As a general rule, the higher the return you are offered, the higher the risks being taken to achieve it. Another general rule of savings is that if something looks too good to be true, then it generally is.


Company collapse

Tens of thousands of savers have been caught out by schemes like this, and now face losing all the money they invested. Mini-bond provider London Capital & Finance (LCF) recently collapsed owing around 12,000 people £236 million, with the average loss almost £20,000. Its fixed-rate Isas offered around 8 per cent, but investors may get just 20p on the pound back. LCF had links to another failed mini-bond firm called Asset Life, which was offering 8.75 per cent a year.

Savers also risk losing their money on crowdfunding peer-to-peer (P2P) lending platforms. P2P platform Lendy, headline sponsor of the Cowes Week sailing regatta, went bust in May owing 9,000 a total of £152 million, on average £16,000 each.
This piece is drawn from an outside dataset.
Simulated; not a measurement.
{"formula": "AlI3", "space_group": "P2_1/c", "property": "relaxed structure and ground state", "method": {"name": "r²SCAN", "program": "VASP 6.6.1", "in_general": "The crystal is relaxed with density functional theory in VASP, a plane-wave PAW code, using r²SCAN, a meta-GGA functional, with spin. DFT starts from a learned potential's guess (PET-MAD or PET-OMat) where that lies near the starting structure, and from the starting structure too where the guess goes far. A few collinear magnetic orders are tried wherever a moment survives, and the relaxation keeps the starting symmetry unless such an order lowers it. All this is at 0 K, for perfectly ordered crystals, without zero-point energy, spin–orbit coupling, a Hubbard U or long-range dispersion forces. VASP gives the energies, forces and stresses, and our own optimiser moves the atoms and the cell, with the stress corrected for the finite cutoff.", "caveats": ["Spin–orbit coupling, which is left out, may narrow this gap. In our tests on 207 iodides, pooled over methods from PBE and r²SCAN to hybrids and G₀W₀, it took 0.2 eV off the gap in the median, and up to 0.5."]}, "structure": {"cell": {"a": 9.841, "b": 6.325, "c": 12.267, "beta": 108.1}, "sites": [["Al", "4e", 0.1911, 0.0032, 0.0474], ["I", "4e", 0.0014, 0.7208, 0.3865], ["I", "4e", 0.3211, 0.2567, 0.4543], ["I", "4e", 0.3265, 0.7325, 0.7054]], "relaxed_in": "r²SCAN", "starting_structure": "a measured one from the Crystallography Open Database", "before_relaxation": {"space_group": "P2_1/c", "cell": {"a": 9.591, "b": 6.069, "c": 11.902, "beta": 108.05}, "sites": [["Al", "4e", 0.1947, 0.0019, 0.0485], ["I", "4e", 0.0008, 0.7312, 0.3833], ["I", "4e", 0.3274, 0.2495, 0.4538], ["I", "4e", 0.3295, 0.7448, 0.7094]]}}, "values": {"volume_Å3_per_atom": 45.36, "density_g_per_cm3": 3.73, "formation_energy_eV_per_atom": -0.771, "cohesive_energy_eV_per_atom": 2.61, "band_gap_eV": 3.62, "least_direct_gap_eV": 3.64, "magnetic_order": "none"}, "measured": ["Measured at an unlisted temperature: a = 9.591 Å, b = 6.069 Å, c = 11.902 Å and β = 108.05° (Zeitschrift für Kristallographie 219, 88, 2004; COD 8104000). The relaxed volume is 10.2% larger. In the measured cell, the relaxed fractional coordinates put every atom within 0.09 Å of its measured place."], "notes_on_the_results": {"notes": ["Relaxed AlI₃: space group P2_1/c, 16 atoms in the primitive cell, 45.36 Å³ per atom, 3.73 g/cm³", "Neighbours: Al has 4 I (2 at 2.48 and 2 at 2.66 Å) [AlI₄ tetrahedron, angles 96 to 120°]. I1 has 2 Al at 2.66 Å (84° apart). I2 has 1 Al at 2.48 Å. I3 has 1 Al at 2.48 Å. The shortest Al–Al distance is 3.58 Å.", "The strongest bonds, judged by their lengths, form separate Al₂I₆ groups, and the shortest contact between those is I–I at 4.36 Å.", "Formation energy: −0.771 eV per atom, from fcc Al (space group Fm-3m) and solid I₂ (space group Cmce).", "Cohesive energy: 2.61 eV per atom, from free atoms. The elements' own are Al 3.60, I 1.25. These all leave out spin–orbit coupling, which usually lowers a free atom's energy more than a bound one's, and so would probably lower the crystal's cohesive energy by up to about 0.24 eV per atom.", "Magnetism: no moments survive from a start with parallel spins.", "Band gap (r²SCAN): 3.62 eV, indirect, from a point near k = (0.44, 0.44, 0.15) to Γ. The least direct gap is 3.64 eV, at Γ. Spin–orbit coupling, which is left out, may narrow this gap. In our tests on 207 iodides, pooled over methods from PBE and r²SCAN to hybrids and G₀W₀, it took 0.2 eV off the gap in the median, and up to 0.5. Here k is in the reciprocal axes of the conventional cell."]}, "run_times": {"this_calculation": ["VASP, r²SCAN single point (16 atoms, 9 k-points, spin-polarised, light settings): 3.7 min on 4 vCPUs (AMD EPYC).", "The learned potential PET-OMat, finite-difference Hessian to precondition DFT's relaxation, 2 runs (16 atoms): 9 to 11 s each on 4 vCPUs.", "VASP, r²SCAN relaxation, 2 runs (16 atoms): 3.5 min (9 k-points, 4 steps) and 8.0 min (36 k-points, 3 steps) on 16 vCPUs.", "VASP, r²SCAN single point with band energies (16 atoms, 18 k-points, bands at 100 k-points): 6.7 min on 16 vCPUs (Intel Xeon).", "Together these used 5.1 vCPU-hours."]}}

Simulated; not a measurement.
{"formula": "VSbO4", "space_group": "I4_1md", "property": "magnetic ordering temperature, exchange couplings and magnons", "method": {"name": "r²SCAN fit to collinear orders' energies, with a classical Monte Carlo", "program": "The DFT code and UppASD 6.0.2", "known_error": "On insulators in our tests, it came within a quarter of the measured ordering temperature for 8 of 17, and was mostly too high."}, "notes": ["These values belong to the calculated collinear order, which may well not be the real one, and another order would have others.", "The couplings are from the energies of collinear orders, with the relaxed crystal held. 13 runs were made, in cells of up to 24 atoms. The k-meshes have 96 to 192 points.", "The model leaves out anisotropy, which can hold a collinear order against a small gain.", "The Curie–Weiss temperature is much rougher than an ordering temperature, and can have the wrong sign where couplings compete.", "A coupling's neighbours are the number of such pairs that an atom of its first site has, on average.", "With the same couplings, quantum spins S would have mean-field and Curie–Weiss temperatures (S + 1)/S times as large as these classical ones.", "The values leave out spin–orbit coupling.", "The remaining notes are on the crystal's structure and ground state.", "r²SCAN can choose the wrong magnetic order, or give one to a crystal that really has none."], "caution": "The crystal's structure or ground state is in some doubt; see the notes after the results.", "values": {"curie_temperature_K": null, "mean_field_temperature_K": null, "curie_weiss_temperature_K": 139, "model_keeps_the_order": false, "magnon_bandwidth_meV": null, "mean_spins_with_what_they_induce_μB": {"V": 2.0}, "chief_couplings": [{"pair": "V–V", "distance_Å": 3.61, "neighbours": 4, "J_meV": 11.2}, {"pair": "V–V", "distance_Å": 5.56, "neighbours": 8, "J_meV": 0.27}, {"pair": "V–V", "distance_Å": 5.69, "neighbours": 4, "J_meV": -1.0}, {"pair": "V–V", "distance_Å": 6.21, "neighbours": 2, "J_meV": -2.8}, {"pair": "V–V", "distance_Å": 6.52, "neighbours": 2, "J_meV": -0.49}, {"pair": "V–V", "distance_Å": 6.52, "neighbours": 2, "J_meV": -0.28}]}, "structure": {"cell": {"a": 6.517, "c": 6.215}, "sites": [["V", "4a", 0, 0, 0], ["Sb", "4a", 0, 0, 0.4862], ["O", "8b", 0, 0.1923, 0.7371], ["O", "8b", 0, 0.1983, 0.2463]], "relaxed_in": "r²SCAN", "starting_structure": "a calculated one from the Materials Project"}, "ground_state": {"method": "r²SCAN", "program": "dft", "energy_above_hull_meV_per_atom": 0, "magnetic_order": "ferromagnetic"}, "notes_on_the_results": {"notes": ["They are fitted to E = −Σ J e·e over pairs of unit vectors, so a positive J favours parallel spins. There are 6 couplings, out to 6.5 Å, which take in those of longer bonds. The fit misses the energies by 0.07 meV per spin, where those energies span 41 meV per spin.", "All of one atom's couplings add up to: V +35.9 meV.", "Cooled in UppASD, the model ends in a spiral with a period of about 17 Å, 2.7 meV per spin below this order. That gain is 13.2% of the cooled state's energy. In that state the V–V pairs at 3.61 Å that are parallel in this order have a mean cosine of +0.84, and the V–V pairs at 6.21 Å that are parallel in this order have a mean cosine of −0.65.", "In a classical Monte Carlo (UppASD) the cooled state orders at 85 K, against 159 K in mean field. Since that state isn't the collinear order that was calculated, neither of its temperatures is given as a value.", "The remaining notes are on the crystal's structure and ground state.", "The gap depends on the magnetic order: on the k-points of the final runs in r²SCAN, an order with opposed spins at +2.3 meV per V has a gap about 0.3 eV wider than the given order's.", "Without a U, the gap in r²SCAN of a compound with moments on an open d shell can be several times too narrow."]}, "run_times": {"this_property": ["r²SCAN single point, 2 runs (12 atoms, 192 k-points, spin-polarised): 20 to 28 s each on 4 vCPUs (AMD EPYC).", "r²SCAN single point, 11 runs (24 atoms, spin-polarised): from 11 s (5×5×5 k-mesh) to 24 s (96 k-points) on 16 vCPUs (AMD EPYC), summing to 3.4 min.", "UppASD, classical Heisenberg Monte Carlo temperature scan with the model's ground state (2 spins and 22 couplings per cell, supercells of some thousands of spins): 24 s on 16 vCPUs (AMD EPYC).", "Together these used 63 vCPU-minutes."]}}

If they are lucky, they may recover 58p in the pound.

Lendy offered an incredible 12 per cent a year. As you can see, there is a pattern here.



No protection

Two thirds of savers who open a cash account do research on the web first, Which? says, leaving them vulnerable to unscrupulous online marketing tactics. If you put money in a standard savings account your money is covered by the Financial Services Compensation Scheme (FSCS) up to £85,000, but you do not get that protection with mini bonds or P2P investments.

This does not mean you should shun them altogether. P2P can offer superior returns, and established players such as Zopa have held up well, but you need to understand the added risk and allow for it.
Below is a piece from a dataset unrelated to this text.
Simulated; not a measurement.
{"formula": "Ca4Ta2O9", "space_group": "P2_1/c", "property": "point defect", "of": {"defect": "Ta vacancy", "site": ["Ta", "4e", 0.174, 0.5079, 0.3358]}, "method": {"name": "HSE06 supercell at one k-point, with the atoms held where r²SCAN left them after a search in PBEsol, and corrected for its size", "program": "VASP 6.6.1, with our DFT code for the band gap and the permittivities, and pydefect 0.10.1 for the correction"}, "notes": ["Only the nearest neighbours are listed, so longer bonds may be left out.", "The remaining notes are on the crystal's structure and ground state.", "In a wide-gap oxide of Ti, V, Nb, Ta, Mo or W, the gap in r²SCAN is typically 0 to 15% below the measured edge of absorption, by our tests."], "caution": "Some of these results are doubtful; see the notes after them.", "structure": {"cell": {"a": 9.807, "b": 5.519, "c": 17.046, "beta": 124.04}, "sites": [["Ca", "2a", 0, 0, 0], ["Ca", "2d", 0.5, 0, 0.5], ["Ca", "4e", 0.0463, 0.0196, 0.395], ["Ca", "4e", 0.2855, 0.5033, 0.7709], ["Ca", "4e", 0.3773, 0.0183, 0.0715], ["Ta", "4e", 0.174, 0.5079, 0.3358], ["Ta", "4e", 0.3322, 0.5105, 0.1641], ["O", "4e", 0.0458, 0.699, 0.7498], ["O", "4e", 0.1226, 0.6154, 0.4238], ["O", "4e", 0.172, 0.1702, 0.5533], ["O", "4e", 0.1979, 0.7039, 0.6293], ["O", "4e", 0.2236, 0.0923, 0.735], ["O", "4e", 0.2638, 0.2103, 0.4038], ["O", "4e", 0.378, 0.6783, 0.3987], ["O", "4e", 0.4434, 0.6183, 0.1069], ["O", "4e", 0.48, 0.2089, 0.2176]], "relaxed_in": "r²SCAN", "starting_structure": "a calculated one from the Materials Project"}, "values": {"host_band_gap_eV": 5.58, "stable_charges": null, "transition_levels": [{"charges": "+3/+2", "above_valence_band_eV": 0.52, "below_conduction_band_eV": 5.06}, {"charges": "+2/0", "above_valence_band_eV": null, "below_conduction_band_eV": null}, {"charges": "0/-1", "above_valence_band_eV": 1.56, "below_conduction_band_eV": 4.02}, {"charges": "-1/-3", "above_valence_band_eV": 2.65, "below_conduction_band_eV": 2.93}, {"charges": "-3/-5", "above_valence_band_eV": 3.19, "below_conduction_band_eV": 2.38}]}, "ground_state": {"method": "r²SCAN", "program": "our DFT code", "energy_above_hull_meV_per_atom": 0, "magnetic_order": "none"}, "notes_on_the_results": {"notes": ["Charges from +3 to −5 were calculated, in a supercell of 120 atoms whose images lie 11.0 Å apart. There, at one mean-value k-point, away from Γ, VASP relaxed 90 defect structures with PBEsol, and then, with r²SCAN, the best at each charge that the defect held. A relaxation stops, often at its first step in the second functional, once it is predicted to gain under 4 meV more in the first or 8 meV in the second, and that gain is counted. One that runs out of steps may have up to 50 meV left. The size correction (after Kumagai and Oba) uses a static permittivity of 19 to 36 by axis. Of two sites it is on the one that is lowest at a charge of −5, by 0.11 eV in PBEsol. Its other charges were started only there, and on another site its levels may differ.", "VASP then ran HSE06 on nine of the defect's structures and on the perfect cell, with the atoms held. Those are the states that were stable in r²SCAN or might become so, and the hybrid hasn't tested any other charge. The valence-band top is the perfect cell's highest level, moved by r²SCAN's step from its k-point to the true top, and the gap of 5.6 eV is HSE06's by our DFT code. These values leave out spin–orbit coupling, which narrows the ground state's gap by 0.05 eV.", "The study in r²SCAN has these doubts. The closed shell at a charge of +1 came out unstable beside a stable open one, from whose structure it wasn't started. So a lower form or spin of it may have been missed, and its energy and levels aren't settled. The hybrid ran only on its structures, so a level beside a charge of +1 isn't settled here either.", "As the Fermi level rises through the gap, the defect's charge seems to go from +3 to +2, then 0, then −1, then −3, then −5. (+3/+2) lies 0.52 eV above the valence-band top and 5.06 eV below the conduction-band bottom. (+2/0) isn't settled, and came out 1.43 eV above the valence-band top and 4.15 eV below the conduction-band bottom. It takes more than one electron at once (negative U), and there the charge +1 lies 0.65 eV higher. (0/−1) lies 1.56 eV above the valence-band top and 4.02 eV below the conduction-band bottom. (−1/−3) lies 2.65 eV above the valence-band top and 2.93 eV below the conduction-band bottom. It takes more than one electron at once (negative U), and there the charge −2 lies 0.52 eV higher. (−3/−5) lies 3.19 eV above the valence-band top and 2.38 eV below the conduction-band bottom. It takes more than one electron at once (negative U), and there the charge −4 lies 0.57 eV higher.", "Counting from the valence-band top, the study from r²SCAN's energies, in the same gap, has (+3/+2) at 0.72 eV; (+2/0) at 1.32 eV; (0/−1) at 1.59 eV; (−1/−3) at 2.52 eV; (−3/−5) at 3.07 eV. Not all of that study's levels are settled.", "At a charge of −5, one Ca atom nearby moves 1.1 Å towards the site, and then has 5 O at 2.15 to 2.59 Å, while one other Ca atom moves 0.6 Å towards the site. At a charge of −3, one Ca atom nearby moves 1.6 Å towards the site, and then has 5 O at 2.21 to 2.55 Å, and two O have formed a bond of 1.49 Å. At a charge of −1, one O atom nearby moves 1.5 Å, and then has 2 O at 1.46 Å. At a charge of 0, with one unpaired electron and 96% of the atoms' spin on three O, one O atom nearby moves 1.6 Å, and then has 2 O at 1.36 Å. At a charge of +2, with one unpaired electron and 74% of the atoms' spin on two O, one O atom nearby moves 1.8 Å, and then has 1 O at 1.50 Å, while one other O atom moves 1.8 Å towards the site, and 5 atoms have between them formed 3 O–O bonds of 1.37 to 1.50 Å.", "At a charge of +2, HSE06 leaves a force of 1.6 eV/Å, net of any in the perfect cell, on an atom, so that state might gain up to some tenths of an eV by relaxing.", "At a charge of −3 or above, the vacancy's holes can bond the anions around it in many ways. So further starting structures brought those anions together, or moved one towards the empty site. The most promising new structures, if any, were also relaxed in r²SCAN, and count where it finds them clearly lower. A still lower one isn't ruled out. At a charge of −5 the correction for the cell's size is 2.3 eV. It takes the charge as a point, and hasn't been tested here at so high a charge, so what rests on that state is less sure than usual.", "In the study in r²SCAN, the last hole at a charge of +3 is bound hardly more deeply, if at all, than one that traps itself in the perfect crystal, which gains 1.06 eV with its self-interaction avoided. So it may belong or pass to the host, and that charge may not be stable. In such a compound of Ta, HSE06's gap may be too wide as well as too narrow, and the levels' depths err with it."], "on_the_method": {"known_error": "This sort of defect wasn't checked systematically, but donors' levels deeper than 0.1 eV were 0.3 eV from measured ones on average, and anion vacancies' 0.5 eV."}}, "run_times": {"this_property": ["Our DFT code, r²SCAN single point (60 atoms, 16 k-points): 13 s on 16 vCPUs (AMD EPYC).", "Our DFT code, HSE06 single point with band energies (60 atoms, 8 k-points, bands at 3 k-points): 5.3 min on 32 vCPUs (AMD EPYC).", "Our DFT code, r²SCAN single point with band energies (60 atoms, 30 k-points, bands at 4 k-points): 22 s on 16 vCPUs (AMD EPYC).", "Our DFT code, r²SCAN DFPT Γ-point phonons, permittivity and Born charges with their ground state (60 atoms, 16 k-points, further k-points of its own for the field's response): 6.3 min on 16 vCPUs (AMD EPYC).", "pydefect, finite-size charge corrections, 108 runs: 2 to 5 s each on 4 vCPUs, summing to 4.5 min.", "Its runs, timed or not, include those on the perfect crystal, and the semilocal search for the defect's structures."]}}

Another old savings rule applies. Never put all your eggs in one basket. Instead, spread your money around. And always, always read the small print so that you know exactly what you are investing in.

If you are after a savings account, make sure that's what you are getting.

To improve accountability of senior managers dealing in high risk investments, the FCA has introduced a new certification known as Senior Managers and Certification Regime (SMCR), with a deadline of 11st March 2021.